NATIONAL cricket team batting consultant Grant Flower has emerged as a front runner for the Pakistan batting coach position with one of the country’s leading newspapers even suggesting that the former right-hand batsman’s appointment could be announced today.
The Daily Times yesterday quoted a Pakistan Cricket Board (PCB) source who said Flower, alongside fellow countryman Richard Halsall, had been backed for the position of batting coach and fielding coach respectively.
“Zimbabwean batsman Grant Flower is a strong candidate for the batting coach position with Richard Halsall as the fielding coach. The PCB has consulted with head coach Waqar Younis on both appointments and he has backed their credentials to work with the Pakistan team,” the PCB source told the newspaper yesterday.
The insider said Waqar was keen on having Halsall as he had seen him work with the England team and checked his credentials also.
“While Grant Flower had also applied in the past for the batting coach position, Halsall comes highly recommended as he is a specialist fielding coach and also fitness trainer and has worked with the England team,” the source said.

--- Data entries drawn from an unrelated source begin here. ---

Calculated properties

Calculations on Ca4Hf3RuO12 [P4/mmm] with GGA-PBEsol yield an E_f of -3.0 eV atom⁻¹.
Calculations on TaCoCu4 [F-43m] with SevenNet-l3i5 (machine-learned potential) yield a V/N of 13 A^3/atom.
With r²SCAN, we obtain for Ti3NbAl8 [Cm] (+2% [010] uniaxial strain) a first-shell Ti bond distance (max.) of 3.008 angstrom and a mean strain normal to the load axis of -0.498 %.
Experimentally, unstrained Co2C (Pnnm) has a volume of 9.38 Å³/atom (diffraction). Calculations on Co2C (dicobalt carbide) [Pnnm] (-2.25% [100] uniaxial strain) with r²SCAN yield a V/N of 9 A^3/atom.
Calculations on MnNi2As [P4/mmm] with vdW-DF yield a D(E) averaged from about 0.4 eV below to about 0.4 eV above EF of 0.624 states/eV per atom and a maximum local spin moment of 3.048 Bohr magnetons.
With DD-PBE0, we obtain for Ga2Se2Te [I4_1md] (biaxially strained by -1% in the (100) plane) a calculated band gap of 2.5 eV.
With r²SCAN-L, we obtain for W3N [P6322] a D(E) averaged from about 0.2 eV below to about 0.2 eV above EF of 0.515 states/eV per atom.
With GGA-PBEsol, we obtain for Pb2ZnSSe2 [I4mm] an E_f of -0.4 eV atom⁻¹.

The 43-year-old right-hand batsman, who also bowled left-arm orthodox, confirmed having applied to the PCB for the position. He is facing competition from Pakistan’s former captain Inzamam-ul-Haq.
It is understood Flower did not appear for the interview, but the PCB “negotiated” with him over the phone.
Flower is currently on holiday in London and if he decides to join the PCB as is highly likely, it would be a huge blow for the national team who are preparing to host Australia and South Africa in a triangular one-day international series in August.
In the past, the PCB has experimented with foreign fielding and head coaches without much success and until recently Julian Fountain was fielding coach with head coach Dav Whatmore before the board decided against extending their two-year contracts in February.
Former England batsman Bob Woolmer had the longest stint as a foreign coach with the Pakistan team from 2004 to 2007 before his death during the World Cup in the West Indies.